LSU gymnast Olivia Dunne has risen to fame from her TikTok videos. Her popularity became so prominent that a large group of young men went to her meet to cheer her on. According to a video posted to TikTok by former NCAA champion Sam Peszek, the men repeatedly chanted, "Livvy, Livvy, we want her" outside of the meet venue. "This is actually so scary and disturbing and cringey," Peszek captioned the video. "I'm embarrassed for them. Leave her alone."

After the news had gotten to Dunne, the gymnast took to Twitter to speak out about the behavior of her fanboys. "I will always appreciate and love the support from you guys, but if you come to a meet, I want to ask you to please be respectful of the other gymnasts and the gymnastics community as we are just doing our job," she wrote.

It was also reported that LSU would be taking extra security measures to ensure the protection of Dunne and the other gymnasts on the team. "I take our team's safety and security very seriously," LSU head coach Jay Clark told ESPN. He mentioned that there will be a "perimeter" of security when the team is getting on and off the bus, and they're changing the way the gymnasts are able to meet their families, friends, and fans after a competition. Although Dunne has risen to fame, she still receives criticism for what she does, and Paige Spiranac has come to the gymnast's defense.

Olivia Dunne is seemingly following in Paige Spiranac's footsteps

As of November 2022, it is rumored that Olivia Dunne makes $2 million per year for her name, image, and likeness (NIL) deals, per The U.S. Sun. But some people think it's not fair or appropriate for student athletes like Dunne to seemingly use her body to earn money.

But golfer-turned-social media star Paige Spiranac thinks the opposite. She defended Dunne's decision to be a social media influencer on top of being a student athlete. "I'm so sick of women belittling accomplishments of other women because it's done differently than they would," she tweeted. "@livvydunne is getting hate for making 2 million a year. She's built a successful business (at 20) all while being a student-athlete. That's badass."

Spiranac was set to be a professional golfer until she started getting a lot of attention on social media. She played one professional tour, and decided to retire in 2016, per Marca. Since then, her career shifted from being a professional athlete to being a social media influencer. "I never expected any of this to happen, but I'm so grateful that it did," she told Maxim. "I'm really able to love who I am and what I'm doing through content creation and being an influencer." But it seems that the notion of being a social media influencer and a student athlete is still hard for some to understand.

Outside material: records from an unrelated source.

First-principles data

Q: What does PBE give for the (10-11) Pt2AuCd surface (R-3m, no. 166)?
A: The surface energy σ is 0.77 J/m².

Q: What does r2SCAN give for the (210) surface of NaF (Pm-3m)?
A: The surface energy σ is 0.56 J/m².

Task: estimate the r2SCAN result for the (11-22) Hg3Te2 surface (P-3m1, no. 164) (remark: perhaps lowered by a distortion).
Answer: surface energy σ 0.13 J/m²

Q: What does r2SCAN give for the (11-21) Ba3Pd2Tl surface (P-3m1, no. 164)?
A: The surface energy σ is 0.39 J/m².

Task: estimate the r2SCAN+rVV10 result for the (001) Nb3Au2 surface (I4/mmm, no. 139).
Answer: surface energy σ 1.96 J/m²

Task: estimate the r2SCAN result for the (0001) LaZr2W3Os3 surface (P-3m1, no. 164) (different surface termination).
Answer: surface energy σ 1.66 J/m²

Task: estimate the PBE result for the (100) Cs4Pt8Cd3Zn surface (P2/m, no. 10) (different surface termination).
Answer: surface energy σ 0.41 J/m²

Task: estimate the r2SCAN result for the (111) CsCl-type YAg surface.
Answer: surface energy σ 1.18 J/m²

Task: estimate the r2SCAN result for the (11-20) HfZr2 surface (P6/mmm, no. 191).
Answer: surface energy σ 1.96 J/m²

Task: estimate the r2SCAN result for the (113) surface of TaNbMo (Fmm2).
Answer: surface energy σ 2.64 J/m²

Q: What does r2SCAN give for the (110) LaIr2B2C surface (I4/mmm, no. 139)?
A: The surface energy σ is 1.72 J/m².

Q: What does r2SCAN give for the (211) Au2Hg2Pb surface (I4/mmm, no. 139)?
A: The surface energy σ is 0.34 J/m².

Q: What does r2SCAN give for the (0001) facet of CuS (cupric sulfide) (R-3m, no. 166)?
A: The surface energy σ is 0.29 J/m².

Q: What does r2SCAN+rVV10 give for the (001) LiRhSb surface (P4/nmm, no. 129)?
A: The surface energy σ is 0.47 J/m².

Task: estimate the rev-vdW-DF2 result for the (01-12) facet of ZnSnF6 (zinc hexafluorostannate) (R-3, no. 148) (different surface termination) (remark: may be polar).
Answer: surface energy σ 1.49 J/m²

Q: What does r2SCAN give for the (001) surface of HfPoS (Pnma)?
A: The surface energy σ is 0.04 J/m².

Q: What does r2SCAN+rVV10 give for the (001) LaB2C2 surface (P4/mbm, no. 127)?
A: The surface energy σ is 1.73 J/m².

Q: What does PBE give for the (001) Ba2Ca2Al3Si3 surface (Amm2, no. 38)?
A: The surface energy σ is 0.19 J/m².

Task: estimate the r2SCAN result for the (001) surface of BaPt2Al2 (I4/mmm) (another cut).
Answer: surface energy σ 0.99 J/m²

Q: What does PBE give for the (211) surface of K2Au (I4/mcm)?
A: The surface energy σ is 0.13 J/m².

Q: What does r2SCAN+rVV10 give for the (20-1) facet of OsGe2 (osmium digermanide) (C2/m, no. 12)?
A: The surface energy σ is 1.48 J/m².

Task: estimate the PBE result for the (10-10) facet of millerite (nickel monosulfide) (R3m, no. 160) (spin-restricted).
Answer: surface energy σ 0.61 J/m²

Task: estimate the r2SCAN result for the (100) surface of PdHg2 (P4/mmm).
Answer: surface energy σ 0.57 J/m²

Task: estimate the r2SCAN result for the (01-11) AcInGe surface (P3m1, no. 156).
Answer: surface energy σ 0.80 J/m²

Q: What does r2SCAN give for the (110) CaPdH surface (P4/mmm, no. 123)?
A: The surface energy σ is 0.73 J/m².

Q: What does r2SCAN give for the (100) Lu2Hf surface (C2/m, no. 12)?
A: The surface energy σ is 1.08 J/m².

Task: estimate the r2SCAN result for the (10-10) surface of La3Mg3Ni2Zn (P-62m) (no spin).
Answer: surface energy σ 0.91 J/m²

Task: estimate the r2SCAN+rVV10 result for the (111) surface of LiTiPtAl (F-43m) (remark: may be polar).
Answer: surface energy σ 1.95 J/m²

Q: What does r2SCAN+rVV10 give for the (001) PtInCl7 surface (C222, no. 21)?
A: The surface energy σ is 0.11 J/m².

Task: estimate the r2SCAN result for the (001) BaLuPt2 surface (Pmmn, no. 59).
Answer: surface energy σ 0.22 J/m²

Task: estimate the r2SCAN result for the (103) SrTh3Au2 surface (P4/mmm, no. 123).
Answer: surface energy σ 0.97 J/m²

Q: What does r2SCAN give for the (210) facet of TiP2 (titanium diphosphide) (Pnma, no. 62) (different surface termination)?
A: The surface energy σ is 1.12 J/m².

Social media changed the way athletes are endorsed

Stanford basketball coach Tara VanDerveer believes that Olivia Dunne and other student athletes should not be able to use their social media fame to receive endorsement deals. "I guess sometimes we have this swinging pendulum, where we maybe take two steps forward, and then we take a step back," she told the New York Times. "This is a step back."

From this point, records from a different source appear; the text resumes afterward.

r²SCAN predicts that the (1 0 0) surface of MnFe2Pt (space group I4/mmm, tetragonal) (d_slab = 5.4 Å) (remark: not the ground state) has a density of states within about 0.2 eV of the Fermi level of 0.806 states/eV per atom, a spin polarisation near the Fermi level of -55.60 % and a largest spin moment on one atom of 4.091 μB.
sX-LDA predicts that a neutral vacant Se site (VSe) (site 1 of 3) in In4Se3S (space group Pm, monoclinic) (supercell size: 32 atoms) has a calculated widest gap near the Fermi level of 0.956 eV and a calculated gap between filled and empty levels of 0.956 eV.
AM05 predicts that MgLaAu4Zn2 (space group R-3m, rhombohedral) has a density of states within about 0.4 eV of the Fermi level of 0.421 states/eV per atom.
r²SCAN gives Cr on the W site (CrW) in WPd3Cu2 (space group P4/mmm, tetragonal) (1/4 substitution) a lattice constant a of 2.775 Å, a lattice constant c of 10.73 Å, a mean distance from the doped site to its 12 nearest neighbours of 2.738 Å and a change in volume per atom of -0.471 %.
r²SCAN predicts that a neutral Rb vacancy in Rb2HfClBr5 (space group I4mm) (36-atom cell) (remark: doubtful: the cell's symmetry or starting geometry may have kept it from a lower structure) has a mean outward shift of the defect site's first shell of neighbours of 0.065 Å and a largest shift of a host atom of 0.169 Å.
HSE gives Ba2Sr6Au (space group Fm-3m, cubic) (remark: doubtful: it includes the strain energy of another functional's geometry) an energy of formation of -0.18 eV per atom.
r²SCAN predicts that YSc3Pt4Ag4 (space group Cm, monoclinic) has a mean distance from Y to its 11 nearest neighbours of 3.017 Å and a mean distance from Sc to its 11 nearest neighbours of 2.984 Å.
BEEF-vdW predicts that the neutral Cd self-interstitial (Cd_i) in Cd4ZnS4Te (space group Imm2, orthorhombic) (supercell size: 30 atoms) has a calculated gap between filled and empty levels of 0.000 eV.
r²SCAN+D3(BJ)-ATM gives the (1 0 0) surface of ScSeS (space group P21, monoclinic) (d_slab = 7.4 Å) (remark: doubtful: the cells may differ in a second way, such as a distortion that only some of them made, so their differences needn't come from the stated change) an ionization potential of 5.12 eV.
HSE gives a slab cut parallel to the (110) plane of PdAu8 (film thickness ~12 Å, {100}-oriented with respect to the parent cubic axes, Pt in place of the outermost Au) a work function of 5.86 eV.
GGA-PBEsol predicts that W2MoVO8 (space group Cmm2, orthorhombic) has a volume of 10.6 Å³ per atom.
SevenNet-l3i5 (machine-learned potential) predicts that Sr2CdAs2 (space group Cmc21, orthorhombic) has a volume of 29.6 Å³ per atom. When Sr2CdAs2 (Cmc21) is measured, the volume is 28.52 Å³/atom (150 K, diffraction).
r²SCAN predicts that W on the Mg site (WMg) in bridgmanite (magnesium metasilicate) (1/8 substitution) has a net spin moment of the cell of 2 μB.
HSE gives Ge substituting for O (site 2 of 2) in Cu4O3 (space group I41/amd) (8.33% Ge) a density of states within about 0.4 eV of the Fermi level of 0.002 states/eV per atom, a net spin moment of the cell of 6 μB and a largest spin moment on one atom of 0.727 μB.
r²SCAN+SOC gives the (010) surface of Rh2O3 (space group Pbcn) (10.3 Å film) a work function of 5.53 eV.
r²SCAN+rVV10 predicts that a neutral vacant Pt site (VPt) (site 5 of 5) in MoCoPt14 (space group P4/mmm, tetragonal) (32-atom supercell, referenced to the pure elements) (remark: doubtful: it includes the strain energy of another functional's geometry) has a defect formation energy of 1.51 eV.
mBEEF gives a slab cut parallel to the (010) plane of CaZrO3 (calcium zirconium oxide) (film thickness ~10 Å, plane indexed on the ordered lattice, Mg replacing the outermost Ca atoms) an ionization potential of 5.54 eV.
r²SCAN+SOC predicts that a neutral Nb vacancy (site 2 of 6) in Nb14WRh (space group Cmmm) (32-atom cell) has a density of states within about 0.4 eV of the Fermi level of 1.027 states/eV per atom.
r²SCAN+rVV10 predicts that Cd2Zn4S3Se3 (space group Cm, monoclinic) (remark: doubtful: it includes the strain energy of another functional's geometry) has an energy of formation of -0.84 eV per atom.
GGA-PBEsol predicts that BaNi2Sn2O7 (space group I4/mmm, tetragonal) (remark: not the ground state) has a calculated gap between filled and empty levels of 0.000 eV.
DFT-LDA gives Ag2Al2SSe3 (space group C2, monoclinic) a volume of 22.4 Å³ per atom.
GGA-PBEsol gives the (10-10) surface of Mn5Rh (space group P-62m, hexagonal) (d_slab = 3.8 Å) (remark: doubtful: the cells may differ in a second way, such as a distortion that only some of them made, so their differences needn't come from the stated change) a distance between the film's outermost nuclei of 3.027 Å.
HSE gives Ir3Co (space group Imm2, orthorhombic) a calculated band gap of 0.00 eV.
EAM (force field) predicts that Pt10NiPd (space group Cm, monoclinic) (remark: doubtful: the reference from which the result counts may be unsound) has an energy of mixing from Pt5Ni and Pt5Pd in the Amm2 structure of -21.58 meV/atom.
r²SCAN predicts that the (1 0 0) surface of MgRh2Zn2 (space group P4/mbm, tetragonal) (d_slab = 6.9 Å) has a mean distance to the nearest neighbour of 2.535 Å, a distance between the film's outermost nuclei of 5.805 Å and a shortest distance between two atoms of 2.493 Å.
DFT-LDA predicts that the (1 0 0) surface of Y8Ag2Ga (space group C2/m, monoclinic) (d_slab = 8.4 Å) (remark: doubtful: it includes the strain energy of another functional's geometry) has a surface energy of 1.40 J/m².
DFT-LDA gives the (1 1 0) surface of Ni3ZnAl2 (space group P4/mmm, tetragonal) (d_slab = 8.1 Å) a calculated band gap of 0.00 eV.
r²SCAN predicts that C on the N site (CN) (next to 3 Hf and 3 Nb) in Hf2NbCr2N5 (space group R3m, rhombohedral) (1/20 substitution) has a density of states within about 0.4 eV of the Fermi level of 0.285 states/eV per atom, a spin polarisation near the Fermi level of 14.98 %, a net spin moment of the cell of 21.29 μB and a largest spin moment on one atom of 2.594 μB.
HSE predicts that LaBi3 (space group I4/mmm, tetragonal) has a calculated band gap of 0.00 eV.
MACE-MPA-0 (machine-learned potential) predicts that neutral C on the Zn site (CZn) in Mn3ZnC2 (space group P63/mmc, hexagonal) (48-atom supercell, referenced to the pure elements) has a defect formation energy of 2.82 eV.
r²SCAN gives a neutral vacant Cu site (VCu) in Co2NiCuAl4 (space group Amm2, orthorhombic) (supercell size: 32 atoms) a mean outward shift of the defect site's first shell of neighbours of -0.035 Å and a largest shift of a host atom of 0.122 Å.
HISS+SOC predicts that the (10-10) surface of Ba3Se2Po (space group P-3m1, trigonal) (d_slab = 4.1 Å) has a calculated smallest direct gap of 1.941 eV.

LSU head gymnastics coach Jay Clark defended Dunne's decision to be a social media influencer in a "Today Show" interview. "If expression and self expression is something that we value as a right in this country, then we have to be consistent when it doesn't necessarily fit what our own agenda might be," he said. "I don't think it sets things back."

Sometimes being a social media influencer can benefit an athlete, especially after retirement. For example, former olympic gymnast Shawn Johnson and ex-NFL long snapper Andrew East have a huge following as they let their fans inside their personal life. "We've done better with ourselves in the past year with social [media] than the Olympics produced, which is crazy for us," Johnson told the Des Moines Register. She mentioned that they create, produce, and edit their own YouTube videos — allowing them to make it a full-time job.